Annual SH stats entry

This is my now-annual stats post: a whole bunch of statistics and thoughts regarding the Strange Horizons fiction department. (If you want to compare over time, see last year's stats.) Nothing here has anything to do with any other SH department; it's only for fiction.

Submission volume, schedule, and response time:

  • We received 3,225 stories (by 2,302 authors) during the eleven months of 2006 in which we were open to submissions. That's an average of about 290 stories/month (or about 9 and a half stories a day), up from 275/month in 2005; a 7% increase in volume over last year. I'm glad we didn't see the 20% increase in subs that I predicted a year ago. (In fact, for the first half of 2006, volume each month was almost identical to the corresponding month's volume in 2005. But volume went way up after we made the RTF submission form the preferred submission method.)
  • Authors who submitted to us in 2006 sent us an average of about one and a half stories each this year.
  • The highest-volume day in 2006 was 3 January, with 24 submissions. The highest-volume week was the week of 1 January, with 121 submissions. The highest-volume month was January 2006, with 340 submissions (just under the January 2005 record of 342). The lowest-volume month was May, with 251 submissions.
  • Over the whole lifetime of the magazine (since we started taking subs in mid-2000), we've received about 15,570 submissions. (That's an average of about 7 stories per day (counting only days when we've been open to subs), for six and a half years.) From a total of about 6,840 authors. (Over that whole time, authors have averaged 2 and a quarter stories apiece; there are a lot of authors who've only ever sent us one story.) So roughly a third of all the authors who've ever submitted to us submitted to us this year (though many of them, of course, had also submitted in previous years). I should note that these numbers count only the stories that make it into our database; most of the badly formatted subs and unsolicited revisions and multiple subs and simsubs (that the author tells us about upfront) and such don't make it into the database at all. (Though a few do, by accident.)

#### To do:
From the Strange Horizons fiction stats post, list every highest-volume or lowest-volume day, week or month given for 2006, along with its number of submissions.

#### Data extract:

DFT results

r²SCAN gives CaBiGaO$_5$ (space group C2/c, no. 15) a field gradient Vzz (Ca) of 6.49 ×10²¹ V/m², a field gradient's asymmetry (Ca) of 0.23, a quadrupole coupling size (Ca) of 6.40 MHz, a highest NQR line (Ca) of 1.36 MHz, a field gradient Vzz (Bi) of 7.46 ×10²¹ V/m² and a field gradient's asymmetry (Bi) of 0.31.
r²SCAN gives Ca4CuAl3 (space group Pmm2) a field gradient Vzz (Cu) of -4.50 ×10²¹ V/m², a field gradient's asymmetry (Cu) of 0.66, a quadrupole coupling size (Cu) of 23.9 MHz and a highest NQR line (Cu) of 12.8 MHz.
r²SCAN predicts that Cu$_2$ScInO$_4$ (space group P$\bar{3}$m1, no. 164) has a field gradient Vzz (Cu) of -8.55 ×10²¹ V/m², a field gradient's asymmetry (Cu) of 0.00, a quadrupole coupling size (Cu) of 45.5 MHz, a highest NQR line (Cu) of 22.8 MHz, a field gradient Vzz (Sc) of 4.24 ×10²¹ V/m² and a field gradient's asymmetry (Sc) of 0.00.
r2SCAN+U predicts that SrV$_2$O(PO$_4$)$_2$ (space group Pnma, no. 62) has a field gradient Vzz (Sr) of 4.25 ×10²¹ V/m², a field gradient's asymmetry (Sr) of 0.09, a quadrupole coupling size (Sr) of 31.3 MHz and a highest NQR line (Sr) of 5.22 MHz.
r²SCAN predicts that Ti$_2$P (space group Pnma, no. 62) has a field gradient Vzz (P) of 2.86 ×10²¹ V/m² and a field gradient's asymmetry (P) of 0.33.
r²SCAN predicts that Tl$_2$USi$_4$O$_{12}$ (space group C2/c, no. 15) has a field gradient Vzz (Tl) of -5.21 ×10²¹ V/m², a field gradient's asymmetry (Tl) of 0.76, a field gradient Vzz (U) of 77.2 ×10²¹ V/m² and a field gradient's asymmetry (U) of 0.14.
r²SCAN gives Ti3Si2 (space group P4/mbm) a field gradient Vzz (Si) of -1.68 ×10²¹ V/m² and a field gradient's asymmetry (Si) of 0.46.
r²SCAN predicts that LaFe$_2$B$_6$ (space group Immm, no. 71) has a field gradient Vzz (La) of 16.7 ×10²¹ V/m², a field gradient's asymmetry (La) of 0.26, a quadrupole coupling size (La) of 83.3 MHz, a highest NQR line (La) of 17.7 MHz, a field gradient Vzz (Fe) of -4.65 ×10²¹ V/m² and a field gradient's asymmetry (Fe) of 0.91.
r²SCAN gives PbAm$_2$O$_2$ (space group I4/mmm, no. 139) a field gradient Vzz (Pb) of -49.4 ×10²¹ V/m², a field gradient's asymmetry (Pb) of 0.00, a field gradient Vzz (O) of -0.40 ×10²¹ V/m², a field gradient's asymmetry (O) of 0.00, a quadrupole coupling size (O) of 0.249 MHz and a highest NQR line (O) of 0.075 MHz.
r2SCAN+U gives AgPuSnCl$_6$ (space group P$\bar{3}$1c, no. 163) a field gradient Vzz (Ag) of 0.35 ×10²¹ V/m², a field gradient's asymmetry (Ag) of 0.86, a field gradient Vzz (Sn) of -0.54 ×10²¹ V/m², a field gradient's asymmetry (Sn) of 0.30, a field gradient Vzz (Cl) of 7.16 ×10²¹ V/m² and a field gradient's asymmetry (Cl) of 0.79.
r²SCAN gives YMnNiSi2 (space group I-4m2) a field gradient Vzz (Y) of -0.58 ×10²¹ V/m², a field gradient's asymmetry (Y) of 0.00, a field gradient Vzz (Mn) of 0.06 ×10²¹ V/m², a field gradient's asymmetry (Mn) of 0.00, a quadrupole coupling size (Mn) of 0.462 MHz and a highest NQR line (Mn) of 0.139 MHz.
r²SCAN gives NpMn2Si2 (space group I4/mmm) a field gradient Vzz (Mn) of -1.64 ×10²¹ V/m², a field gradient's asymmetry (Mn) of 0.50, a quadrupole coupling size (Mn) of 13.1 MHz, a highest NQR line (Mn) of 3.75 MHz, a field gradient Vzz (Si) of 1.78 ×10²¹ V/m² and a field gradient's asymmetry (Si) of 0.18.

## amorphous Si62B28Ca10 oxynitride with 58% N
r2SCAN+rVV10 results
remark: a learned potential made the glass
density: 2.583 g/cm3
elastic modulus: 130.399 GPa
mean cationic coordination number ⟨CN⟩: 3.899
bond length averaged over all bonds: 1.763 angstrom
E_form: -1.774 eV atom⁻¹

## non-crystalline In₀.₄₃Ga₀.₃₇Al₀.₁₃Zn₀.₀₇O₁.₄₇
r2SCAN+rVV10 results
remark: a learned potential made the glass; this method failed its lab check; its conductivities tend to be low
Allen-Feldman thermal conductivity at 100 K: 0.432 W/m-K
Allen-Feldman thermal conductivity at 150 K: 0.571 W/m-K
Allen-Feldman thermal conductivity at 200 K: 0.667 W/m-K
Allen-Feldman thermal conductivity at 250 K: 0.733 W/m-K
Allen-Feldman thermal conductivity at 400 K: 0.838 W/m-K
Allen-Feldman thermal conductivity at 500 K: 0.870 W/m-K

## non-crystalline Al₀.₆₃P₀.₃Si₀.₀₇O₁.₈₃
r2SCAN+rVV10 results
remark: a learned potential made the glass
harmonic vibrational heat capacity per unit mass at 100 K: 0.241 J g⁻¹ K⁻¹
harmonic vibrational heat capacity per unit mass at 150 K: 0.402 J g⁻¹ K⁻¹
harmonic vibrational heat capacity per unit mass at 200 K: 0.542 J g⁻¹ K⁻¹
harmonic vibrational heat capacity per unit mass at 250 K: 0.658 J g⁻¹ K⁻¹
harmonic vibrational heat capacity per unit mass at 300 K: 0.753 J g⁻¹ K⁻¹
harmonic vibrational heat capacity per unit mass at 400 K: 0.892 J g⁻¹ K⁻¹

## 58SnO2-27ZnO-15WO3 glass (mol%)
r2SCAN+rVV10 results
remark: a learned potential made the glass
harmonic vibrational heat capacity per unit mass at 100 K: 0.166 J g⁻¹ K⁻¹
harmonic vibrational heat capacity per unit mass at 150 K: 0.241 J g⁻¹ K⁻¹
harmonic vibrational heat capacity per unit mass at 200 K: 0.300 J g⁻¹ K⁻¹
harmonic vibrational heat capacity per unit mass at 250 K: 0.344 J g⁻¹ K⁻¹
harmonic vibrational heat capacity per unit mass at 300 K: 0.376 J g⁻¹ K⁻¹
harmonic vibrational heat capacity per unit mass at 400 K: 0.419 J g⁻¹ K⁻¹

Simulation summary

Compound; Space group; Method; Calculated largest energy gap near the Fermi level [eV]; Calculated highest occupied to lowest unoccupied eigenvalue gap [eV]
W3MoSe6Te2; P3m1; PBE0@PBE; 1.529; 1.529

#### Answer to this task:
- Highest-volume day: 3 January, with 24 submissions
- Highest-volume week: the week of 1 January, with 121 submissions
- Highest-volume month: January 2006, with 340 submissions
- Lowest-volume month: May, with 251 submissions